◆ PASSAGE PROVIDED:
Tux

...making Linux just a little more fun!

2-cent tip - rpath

Oscar Laycock [oscar_laycock at yahoo.co.uk]


Thu, 8 Oct 2009 02:17:44 -0700 (PDT)

This all started when I wanted to run the latest version of Firefox. I decided to build my own from source. But my kernel, assembler, compiler and C library were too old - in fact, nine years old. So I built new ones under the /usr/local directory. I used the Linux From Scratch book as a guide.

Now when I build new programs, I set the GCC compiler's "rpath" option to point to the libraries in /usr/local rather than in the usual /lib and /usr/lib. The rpath is a list of libraries at the start of a program that can tell Linux where to look for shared libraries when Linux runs a program. A program called the "dynamic linker" does the job. On my system it is "/lib/ld-linux.so.2". You can see a program's rpath by running a command such as "readelf -a /bin/ls". Of course, normally there isn't one. Also you can watch the dynamic linker at work using the "ldd" command. I set GCC's rpath by including it in the CFLAGS environment variable when configuring programs before building them. (You typically type "configure", "make" and "make install" to build a program.) I found a small number of programs ignore CFLAGS, so I made the gcc program a shell script, which then calls the real gcc with the right rpath option.

◆ YOUR OBJECTIVE:
Answer these questions using the rpath tip above.
1. How old were the kernel, assembler, compiler and C library when the writer decided to build Firefox from source?
2. Which command lets you watch the dynamic linker at work?
3. What did the writer do after finding that a few programs ignore CFLAGS?

◆ RECORDED INFORMATION:
Computed values

Ge2Si2C in Imm2, (1 0 0)-oriented surface, 5.4 Å thick film by DFT (r2SCAN) → average distance from each atom to its closest neighbor 2.079 Å, minimum interatomic distance 1.458 Å
Mg2Ir3Zn3 in Amm2, (0 1 0)-oriented surface, 5.9 Å thick film by hybrid DFT (HSE06) → theoretical band gap 0.00 eV
InGa2As2Sb in Imm2, (1 0 0)-oriented surface, 6.3 Å thick film by hybrid DFT (HSE06) → IP 5.16 eV
CoAuSn4 in P4/mmm, (1 0 1)-oriented surface, 14.8 Å thick film by hybrid DFT (HSE06) → electronic density of states near the Fermi level (within about 0.2 eV) 0.405 states/eV per atom
Ga2Al2P3Sb in P3m1 by DFT (PBEsol) → polycrystalline shear modulus in the Voigt-Reuss-Hill approximation 37.24 GPa, Young's modulus (Voigt–Reuss–Hill average) 95.64 GPa, elastic constant C11 124.8 GPa, elastic constant C12 54.90 GPa, elastic constant C13 37.66 GPa
Ge3Si in I-42d, (1 1 0)-oriented surface, film thickness: 4.0 Å, termination: H by DFT (PBEsol) → CBM depth below vacuum 2.91 eV
SrAg2SbAs in P4/nmm, (1 0 0)-oriented surface, 11.5 Å thick film by DFT (PBEsol) → γ_surf 0.68 J m-2
La2Y2Al3Ga in P-4m2 by DFT (PBEsol) → formation energy per atom -0.44 eV/atom
SnGe3O8 in C2, B substituting for Ge (site 2 of 2), substitution level 1/6 by BLYP (remark: doubtful: it includes the strain energy of another functional's geometry) → substitutional energy 0.11 eV
half-Heusler LiAlSi, Sb substituting for Si, substitution level 1/16 by PET-OMat-S (machine-learned potential) → substitutional energy 0.26 eV
MnPdPt3Zn3 in Pmmm by DFT (PBEsol) → V/N 14.0 Å³ per atom
LaCu2SnSb, thin film exposing the (110) face, ~9 Å thick ({100} of the parent tetragonal lattice) by hybrid DFT (HSE06) → electronic density of states near the Fermi level (within about 0.2 eV) 0.302 states/eV per atom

◆ WORKED SOLUTION:
1. Nine years old.
2. The "ldd" command.
3. The writer made the gcc program a shell script that calls the real gcc with the right rpath option.